#### What to produce
Print exactly what the entries say, line by line, from the first line down to the one with "At the SevenNet-l3i5 (machine-learned potential) level, Hf1", inclusive.

#### Record excerpts
Simulation summary

At the r2SCAN+rVV10 level, C1 Zr1 (P63/mmc) shows a V/N of 13.0 Å^3/atom. As measured, C1 Zr1 (Fm-3m) has a volume of 12.98 Å³/atom (298 K, diffraction).
At the SevenNet-l3i5 (machine-learned potential) level, Hf1 O9 Sr3 Zr2 (P4/mmm) shows a ΔE_f of -3.25 eV atom⁻¹.
According to DFT-PBEsol, O2 V1 (P42/mnm) (at the lattice parameters of SnO2) has a density of states within about 0.2 eV of the Fermi energy of 1.063 states/eV per atom, a near-E_F spin polarization of 100 % and a maximum site-projected spin moment of 1.192 μ_B.
According to SevenNet-0 (machine-learned potential), ZnScGaC2 (P-4m2) (remark: without LO-TO splitting) has a highest phonon wavenumber at q = 0 (without LO–TO splitting) of 563 cm-1.
According to DFT-PBE, Mo1 Nb1 O5 (Amm2) (at 4 GPa) has a first-shell O bond distance (max.) of 2.082 Å and a ΔV/V_0 of -2.127 %.
At the DFT-PBE level, Ag1 Co1 Fe1 Pb1 (F-43m) (at 6 GPa) shows a Fermi velocity averaged over the Fermi surface of 3.520 10⁵ m/s and a maximum site-projected spin moment of 2.872 μ_B.
According to DFT-r2SCAN, Ta2NbW2C5 (C2/m) (-1.5% uniaxial strain along [001]) has a V/N of 10.8 Å^3/atom.
According to DFT-PBE, Hf3 N7 Ti4 (Immm) (+3.6% shear, axes [100] and [010]) has a density of states within about 0.4 eV of the Fermi energy of 0.389 states/eV per atom, an E_strained − E_unstrained of 6.265 meV per atom and a shearing stress (τ) of 5.246 GPa.
According to DFT-PBE, a nanosheet of S2 Se2 Ti1 Zr1 has an electron affinity (EA) of 5.45 eV.
At the DFT-PBEsol level, Ag1 Au2 Sn1 (Amm2) shows a ΔE_f of -0.08 eV atom⁻¹.
According to PBE+SOC, a sheet of MoSnSe4 has a work function φ of 5.38 eV.
According to CHGNet 0.3.0 (machine-learned potential), ZrSi2 (Fddd) (on the lattice of TaSi2) has a frequency of the lowest Γ-point optical mode (negative values denote imaginary frequencies) of 107.0 cm-1.
According to DFT (LDA), Cu2ZnSnO4 (P4mm) has a V/N of 12.7 Å^3/atom.
According to DFT-r2SCAN, a sheet of Ca2CuO2Br2 has a density of states within about 0.2 eV of the Fermi energy of 0.115 states/eV per atom.
At the DFT-r2SCAN level, Al3 Cd1 Ga1 O8 Zn1 (R3m) (ε_biax = +0.75% in the (0001) plane) shows a V/N of 10.3 Å^3/atom.
At the MACE-MPA-0 (machine-learned potential) level, Pt2Si3 (P63/mmc) (-1.5% biaxial strain in the (0001) plane) shows an E_strained − E_unstrained of 6.215 meV per atom and a half-trace of the in-plane stress tensor (compression negative) of -4.159 GPa.
According to DFT-PBEsol, Mg2SiO4 (Fd-3m) has a lattice parameter a of 8.098 Å, a density of 3.519 g/cm3, a mean nearest-neighbor separation of 1.791 Å, a smallest first-neighbour distance of magnesium of 2.068 Å and a first-shell Mg bond distance (max.) of 2.068 Å. Experimentally, it has a = 8.065 Å (powder X-ray diffraction) and a density of 3.559 g/cm³ (ringwoodite (γ), single crystal).
At the SevenNet-l3i5 (machine-learned potential) level, Al1 N2 O1 Ta1 (C2/m) (remark: without LO-TO splitting) shows a highest phonon wavenumber at q = 0 (without LO–TO splitting) of 795 cm-1.
At the MACE-MPA-0+D3(BJ) (machine-learned potential) level, O6 Pb1 Ti1 Y2 (R32) (remark: without LO-TO splitting) shows a highest phonon wavenumber at q = 0 (without LO–TO splitting) of 662 cm-1.
At the Stillinger-Weber (force field) level, Cd2 Hg2 S3 Se1 (P3m1) shows a V/N of 25.7 Å^3/atom.
According to DFT-PBE, Ge3 Si1 (P-4m2) has a frequency of the lowest Γ-point optical mode (negative values denote imaginary frequencies) of 81.24 cm-1.
According to MACE-MPA-0+D3(BJ) (machine-learned potential), Sb1 Sc1 Se2 Te1 (R3m) has a ΔE_f of -0.87 eV atom⁻¹.
At the PET-OMat-S (machine-learned potential) level, La1 Os3 Si2 (P6/mmm) shows a K_0 of 203 GPa.
According to DFT-r2SCAN, Re1 Te4 W1 (P-6m2) (at 6 GPa) has a density of states within about 0.2 eV of the Fermi energy of 0.536 states/eV per atom.
At the DFT-PBE level, Nb2CO (P-6m2) shows a lattice parameter a of 2.987 Å, a cell length c of 5.886 Å, a density of 7.807 g/cm3, a mean nearest-neighbor separation of 2.251 Å, a smallest first-neighbour distance of oxygen of 2.301 Å and a first-shell O bond distance (max.) of 2.301 Å.
According to DFT-PBE, Al1 O3 Sc1 (R3c) has a lattice parameter a of 5.111 Å, a cell length c of 13.32 Å, a density of 3.963 g/cm3, a mean nearest-neighbor separation of 1.928 Å, a smallest first-neighbour distance of scandium of 2.076 Å and a first-shell Sc bond distance (max.) of 2.209 Å. In experiments on Al1 O3 Sc1 (perovskite, Pnma), the density is 4.28 g/cm³.
According to DFT-PBEsol, a nanosheet of Ag1 Ga1 S1 Se1 (remark: doubtful) has a work function φ of 4.84 eV.
At the SevenNet-l3i5 (machine-learned potential) level, B2 Ca1 O6 Pt1 (R-3) (+1.5% equibiaxial strain in (10-10), other strain components zero) shows an E_strained − E_unstrained of 4.064 meV per atom and a half-trace of the in-plane stress tensor (compression negative) of 3.789 GPa.
At the DFT-PBE level, Ge5 Si4 Sn1 (I-4m2) (ε_biax = +1.5% in the (001) plane) shows a strain component in the direction normal to (001) of -1.094 %.
At the DFT-HSE06 level, Cd2 S1 Se1 (P3m1) (ε_[0001] = +1%, uniaxial) shows a calculated smallest direct gap of 1.761 eV.
According to DFT-r2SCAN, N3 Ta5 W1 (Cm) (ε_biax = -3% in the (100) plane) has a V/N of 12.7 Å^3/atom.
At the DFT-PBEsol level, O4 Ti1 Zr1 (Cmmm) (ε_biax = -1% in the (001) plane) shows a direction-averaged hole mass m_h (harmonic mean) of 1.864 m_e.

#### Answer to this problem
Simulation summary

At the r2SCAN+rVV10 level, C1 Zr1 (P63/mmc) shows a V/N of 13.0 Å^3/atom. As measured, C1 Zr1 (Fm-3m) has a volume of 12.98 Å³/atom (298 K, diffraction).
At the SevenNet-l3i5 (machine-learned potential) level, Hf1 O9 Sr3 Zr2 (P4/mmm) shows a ΔE_f of -3.25 eV atom⁻¹.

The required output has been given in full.